By Caleb Henry | September 29, 2016
      Spacecom Amos 6 IAI

      Amos 6 during testing. Photo: Spacecom

      [Via Satellite 09-29-2016] In the wake of losing the long anticipated Amos 6 satellite Sept. 1 during SpaceX’s Falcon 9 rocket explosion, satellite operator Spacecom has created a plan to cover lost ground as quickly as possible. Amos 6, the most advanced communications satellite ever built in Israel, was bigger than Amos 2 and Amos 3 combined, equipped with 39 beams in Ku-band and 24 high throughput Ka-band spot beams. The satellite was to support Facebook and Eutelsat in bringing internet connectivity to Africa as well as expanding Spacecom’s presence there and into Western Europe. Furthermore, the spacecraft was to replace Amos 2, which launched in 2003.

      Speaking to Via Satellite, Spacecom Co-founder Jacob Keret, SVP of sales and marketing for Europe, North Africa and the Middle East, said the company is working on two projects to fill the gap created by the loss of Amos 6. The first is a temporary fix that involves finding a satellite already in orbit that can be relocated to 4 degrees west, the current location of Amos 2 and 3, and the intended location of Amos 6.

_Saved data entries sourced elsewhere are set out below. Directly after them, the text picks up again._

DFT results

Q: What does HSE06 on r²SCAN geometries give for an In atom (bonded to 6 O; 2.69 Å from the defect) at interstitial H (charge -1; as H on metal; nearest metals In at 1.7 Å, In at 1.9 Å, In at 2.7 Å, In at 2.8 Å and In at 3.4 Å) in amorphous ternary oxide containing indium and zinc in a mole ratio of 1 to 1 (remark: such values missed their lab check, which had only other elements; a learned potential made the glass; usually not the lowest form at this charge)?
A: The ¹¹⁵In quadrupolar coupling constant C_Q is -156 MHz.

Q: What does HSE06 on r²SCAN geometries give for an In atom (bonded to 5 O at 2.07 to 2.32 Å) (the higher in coupling of 2 such) in a-In2O3 (no defects, quench #2) (remark: such values missed their lab check, which had only other elements; a learned potential made the glass; the sign means little, as η is near 1)?
A: The ¹¹⁵In quadrupolar coupling constant C_Q is 211 MHz.

Task: estimate the LAK on r²SCAN geometries result for an In atom (with a share of the trapped electrons; neighbours O at 2.09, 2.12, 2.19 and 2.53 Å; nearest metal In at 2.93 Å; 4.32 Å from the defect) at interstitial H (charge -1; as a hydroxyl; nearest metals Ga at 2.5 Å, Ga at 2.6 Å, In at 2.7 Å, In at 2.7 Å and In at 2.8 Å) in a-InGaZnO (In:Ga:Zn = 2:1:1) (remark: such values missed their lab check, which had only other elements; a learned potential made the glass; metals trap two of the electrons, and in HSE06 such forms are almost never as stable as charge +1; includes a lasting rearrangement of the glass).
Answer: ¹¹⁵In quadrupolar coupling constant C_Q -238 MHz and electric-field-gradient (EFG) asymmetry η 0.60

Q: What does LAK on r²SCAN geometries give for an In atom (bonded to 6 O at 2.07 to 2.35 Å) in a-InGaZnO4 cooled at a rate of 270 × 10¹² K/s (no defects, quench #6) (remark: such values missed their lab check, which had only other elements; a learned potential made the glass)?
A: The ¹¹⁵In quadrupolar coupling constant C_Q is 272 MHz.

Q: What does HSE06 on r²SCAN geometries give for an In atom (bonded to 5 O; 3.68 Å from the defect) at an O vacancy (charge 0; the missing O was bonded to 3 In and 1 Zn; nearest metals In at 1.7 Å, In at 1.9 Å, Zn at 2.2 Å, In at 2.7 Å and In at 3.5 Å) in a-InGaZnO (In:Ga:Zn = 5:1:3) (remark: such values missed their lab check, which had only other elements; a learned potential made the glass)?
A: The ¹¹⁵In quadrupolar coupling constant C_Q is -178 MHz.

Q: What does LAK on r²SCAN geometries give for an In atom (bonded to 5 O at 2.07 to 2.19 Å) in a-InGaZnO (In:Ga:Zn = 5:1:6) (no defects, quench #3) (remark: such values missed their lab check, which had only other elements; a learned potential made the glass)?
A: The ¹¹⁵In quadrupolar coupling constant C_Q is 152 MHz.

Q: What does DFT (r2SCAN) give for an In atom (bonded to 6 O at 2.08 to 2.58 Å) in amorphous In-Ga-Zn oxide (In:Ga:Zn = 4:2:3) (defect-free, quenched sample 3) (remark: such values missed their lab check, which had only other elements; a learned potential made the glass)?
A: The ¹¹⁵In quadrupolar coupling constant C_Q is -119 MHz and the electric-field-gradient (EFG) asymmetry η is 0.38.

Q: What does DFT (r2SCAN) give for an In atom (neighbours O at 2.11, 2.13, 2.27, 2.30 and 2.34 Å; H at 1.85 Å; nearest metal Zn at 3.05 Å; 1.85 Å from the defect) at an O vacancy holding one H (charge -1; as H on metal; the missing O was bonded to 4 In; nearest metals In at 1.9 Å, In at 2.0 Å, In at 2.3 Å, In at 2.3 Å and Ga at 3.5 Å) in a-InGaZnO (In:Ga:Zn = 3:1:2) (remark: such values missed their lab check, which had only other elements; a learned potential made the glass; metals trap two of the electrons, and in HSE06 such forms are almost never as stable as charge +1)?
A: The ¹¹⁵In quadrupolar coupling constant C_Q is 261 MHz and the electric-field-gradient (EFG) asymmetry η is 0.69.

Task: estimate the DFT (r2SCAN) result for an In atom (bonded to 5 O; 2.52 Å from the defect) at an O vacancy holding two H (charge +2; as one H on metal and a hydroxyl; the missing O was bonded to 3 In and 1 Ga; nearest metals Ga at 1.8 Å, In at 2.3 Å, In at 2.5 Å, In at 2.5 Å and Ga at 3.6 Å) in a-InGaZnO (In:Ga:Zn = 2:1:2) (remark: such values missed their lab check, which had only other elements; a learned potential made the glass).
Answer: ¹¹⁵In quadrupolar coupling constant C_Q -267 MHz and electric-field-gradient (EFG) asymmetry η 0.60

Q: What does HSE06 on r²SCAN geometries give for an In atom (bonded to 5 O; to 6 O without the defect; 2.68 Å from the defect) at interstitial H (charge +1; as a hydroxyl; nearest metals Zn at 2.4 Å, Zn at 2.5 Å, Zn at 2.6 Å, In at 2.7 Å and Zn at 2.8 Å) in amorphous ternary oxide containing indium and zinc in a mole ratio of 1 to 3 (remark: such values missed their lab check, which had only other elements; a learned potential made the glass; includes a lasting rearrangement of the glass)?
A: The ¹¹⁵In quadrupolar coupling constant C_Q is -258 MHz.

Task: estimate the DFT (r2SCAN) result for an In atom (bonded to 5 O at 2.04 to 2.25 Å) in amorphous In-Ga oxide (In:Ga = 1:1) (defect-free, quenched sample 4) (remark: such values missed their lab check, which had only other elements; a learned potential made the glass).
Answer: ¹¹⁵In quadrupolar coupling constant C_Q -338 MHz and electric-field-gradient (EFG) asymmetry η 0.84

Q: What does LAK on r²SCAN geometries give for an In atom (bonded to 5 O; to 6 O without the defect; 2.35 Å from the defect) at an O vacancy (charge 0; the missing O was bonded to 3 In; nearest metals In at 1.4 Å, In at 2.1 Å, In at 2.4 Å, In at 3.3 Å and In at 3.3 Å) in amorphous ternary oxide containing indium and zinc in a mole ratio of 2 to 1 (remark: such values missed their lab check, which had only other elements; a learned potential made the glass; the sign means little, as η is near 1)?
A: The ¹¹⁵In quadrupolar coupling constant C_Q is 183 MHz.

Q: What does LAK on r²SCAN geometries give for an In atom (bonded to 6 O; 2.56 Å from the defect) at interstitial H (charge -1; as a hydroxyl; nearest metals In at 2.6 Å, Zn at 2.6 Å, In at 2.7 Å, In at 2.8 Å and Zn at 2.9 Å) in a-InGaZnO (In:Ga:Zn = 10:1:1) (remark: such values missed their lab check, which had only other elements; a learned potential made the glass; it may ionize in a larger cell; metals trap two of the electrons, and in HSE06 such forms are almost never as stable as charge +1)?
A: The ¹¹⁵In quadrupolar coupling constant C_Q is 137 MHz.

Q: What does DFT (r2SCAN) give for an In atom (bonded to 5 O; to 4 O without the defect; 3.37 Å from the defect) at interstitial H (charge -1; as a hydroxyl; nearest metals In at 2.4 Å, Zn at 2.5 Å, In at 2.5 Å, In at 2.8 Å and In at 2.9 Å) in a-InGaZnO (In:Ga:Zn = 4:1:1) (remark: such values missed their lab check, which had only other elements; a learned potential made the glass; metals trap two of the electrons, and in HSE06 such forms are almost never as stable as charge +1; includes a lasting rearrangement of the glass)?
A: The ¹¹⁵In quadrupolar coupling constant C_Q is 134 MHz and the electric-field-gradient (EFG) asymmetry η is 0.69.

Q: What does DFT (r2SCAN) give for an In atom (with a share of the trapped electrons; neighbours O at 2.12, 2.17, 2.26 and 2.37 Å; nearest metal In at 2.77 Å; 2.68 Å from the defect) at interstitial H (charge -1; as a hydroxyl; nearest metals Ga at 2.3 Å, Ga at 2.5 Å, In at 2.7 Å, Ga at 2.9 Å and In at 3.1 Å) in amorphous ternary oxide containing indium and gallium in a mole ratio of 1 to 2 (remark: such values missed their lab check, which had only other elements; a learned potential made the glass; metals trap two of the electrons, and in HSE06 such forms are almost never as stable as charge +1)?
A: The ¹¹⁵In quadrupolar coupling constant C_Q is 261 MHz and the electric-field-gradient (EFG) asymmetry η is 0.48.

Q: What does LAK on r²SCAN geometries give for an In atom (bonded to 5 O; 3.51 Å from the defect) at an O vacancy (charge 0; the missing O was bonded to 1 In and 2 Ga; nearest metals Ga at 1.5 Å, Ga at 1.6 Å, In at 2.7 Å, Zn at 3.3 Å and In at 3.5 Å) in a-InGaZnO (In:Ga:Zn = 1:3:2) (remark: such values missed their lab check, which had only other elements; a learned potential made the glass)?
A: The ¹¹⁵In quadrupolar coupling constant C_Q is -217 MHz.

Q: What does LAK on r²SCAN geometries give for an In atom (bonded to 6 O; 2.73 Å from the defect) at interstitial H (charge -1; as a hydroxyl; nearest metals Zn at 2.4 Å, Zn at 2.6 Å, In at 2.7 Å, In at 2.7 Å and Zn at 2.8 Å) in a-InGaZnO (In:Ga:Zn = 2:1:3) (remark: such values missed their lab check, which had only other elements; a learned potential made the glass; it may ionize in a larger cell; metals trap two of the electrons, and in HSE06 such forms are almost never as stable as charge +1; includes a lasting rearrangement of the glass)?
A: The ¹¹⁵In quadrupolar coupling constant C_Q is -300 MHz.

      “Our first priority is to bring an in orbit replacement satellite to 4 degrees west. That is something we are exploring right now with other satellite operators, and I expect to have a clearer view about that in the next few weeks,” Keret said.

      If Spacecom can find a satellite with suitable frequencies and coverage that is already in orbit, Keret said the operator would seek to use this as an interim solution to cover the two to three years time needed to rebuild the Amos 6.

      “For the longer term, we have the design of Amos 6, so this is something that can be done. It’s between two to three years to complete such a satellite. So we have a two-stage program: one is to bring a replacement satellite in orbit and the other is to build a new one and bring it later,” he said, adding that Spacecom may consider modifying the design of the Amos 6 duplicate if deemed appropriate.

      Spacecom’s launch insurance did not cover the loss of Amos 6, because launch insurance is only live after the launch starts, and the Sept. 1 explosion occurred about eight minutes prior to a test firing. However, Keret said the operator will not incur a massive financial loss in this regard because of other prearranged contract details.

      “We are going to get all the money that we have spent for the satellite in accordance to the contract we have with the builders of the satellite, Israel Aerospace Industries (IAI), as well as the premiums we already paid to the insurance providers. Our shareholders and bondholders actually were not affected immediately in terms of proceeds,” he explained.

      Whether other facets of the Amos 6 plan can be equally reconstructed is unclear at this point. Keret said Spacecom is still in negotiations with SpaceX regarding reimbursement, and is in discussions with Facebook and Eutelsat as to whether that deal can be reconstructed. Spacecom’s acquisition by Beijing Xinwei Group of China was also contingent upon the successful launch and in-orbit checkout of Amos 6. Keret said the satellite loss did not kill the acquisition, though it had the right to.

      “Discussions are going on as we speak,” he said. “The shareholders and Xinwei have to reassess the new conditions, and I would guess that they are negotiating also about the value price of the company after the loss of Amos 6. They had the right to walk away, but they didn’t do so.”

      Amos 6 is the second satellite Spacecom has lost in less than a year’s time. In November 2015, Amos 5, located at 17 degrees east, suffered a power failure and ceased communicating. The magnitude of the loss of Amos 6, however, due in part to Facebook’s involvement, has highlighted Israel’s lack of a national space policy. Keret said there is a real need for a government policy in this regard.

      “[It is] something that personally I think should have been done many years ago — not connected to one satellite or another, but as a general policy. Unfortunately but fortunately, the loss of Amos 6 did initiate this process and I hope something will come out of it, but no one can guarantee this,” he said.

      Despite the setback, Keret said he is still confident in the market potential of the Europe, Middle East and Africa region. Customers on Amos 2 and Amos 3 have not expressed a desire to shift elsewhere, he said, and Spacecom is continuing to provide the same services in orbit as before Sept. 1. Amos 6’s capacity was mostly spoken for, with Facebook and Eutelsat purchasing the entire Ka-band payload and two thirds of the Ku-band supply already pre-sold. Keret said Spacecom ultimately remains optimistic about the future.

      “We definitely see in our areas of operations and with our customers, growth perspective. Our effort to bring this replacement satellite is to generate more revenues. We have some concrete guaranteed revenues that we can do, so the future is good,” he said.